Copy every line of the entries that has the string "substituting" in it.

┌──

Relaxed structures: ScAgO2

The amount of Mg in ScAgO2 was varied, by putting it in place of one Ag atom in cells of 32 and 16 atoms. In each cell the atoms and the lattice relaxed.

ScAgO2 (P63/mmc), relaxed in PBE:
{"group": "P6_3/mmc", "cell": {"a": 3.236, "c": 12.453}, "sites": [["Ag", "2c", "1/3", "2/3", 0.25], ["O", "4f", "1/3", "2/3", 0.0822], ["Sc", "2a", 0, 0, 0]]}

Mg substituting for Ag in ScAgO2 (P63/mmc), 12.5% Mg, spin-polarized, relaxed in PBE:
{"group": "P-6m2", "cell": {"a": 6.465, "c": 12.457}, "sites": [["Ag", "1c", "1/3", "2/3", 0], ["Ag", "3j", 0.3312, 0.1656, 0], ["Ag", "3k", 0.0001, 0.5, 0.5], ["Mg", "1b", 0, 0, 0.5], ["O", "2g", 0, 0, 0.3404], ["O", "2h", "1/3", "2/3", 0.1685], ["O", "6n", 0.331, 0.1655, 0.1685], ["O", "6n", 0.5004, 0.0007, 0.3319], ["Sc", "2i", "2/3", "1/3", 0.2493], ["Sc", "6n", 0.1664, 0.3329, 0.2507]]}

Mg substituting for Ag in ScAgO2 (P63/mmc), 25% Mg, relaxed in PBE:
16
Lattice="3.2391 0 0 -1.6196 2.8052 0 0 0 24.7656" pbc="T T T"
Sc 0 0 0.016
O 0 1.87 1.039
Ag 0 1.87 3.129
O 0 1.87 5.219
Sc 0 0 6.236
O 1.62 0.935 7.295
Mg 1.62 0.935 9.287
O 1.62 0.935 11.28
Sc 0 0 12.339
O 0 1.87 13.355
Ag 0 1.87 15.445
O 0 1.87 17.535
Sc 0 0 18.558
O 1.62 0.935 19.58
Ag 1.62 0.935 21.67
O 1.62 0.935 23.759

└──

## Result of the exercise
Mg substituting for Ag in ScAgO2 (P63/mmc), 12.5% Mg, spin-polarized, relaxed in PBE:
Mg substituting for Ag in ScAgO2 (P63/mmc), 25% Mg, relaxed in PBE:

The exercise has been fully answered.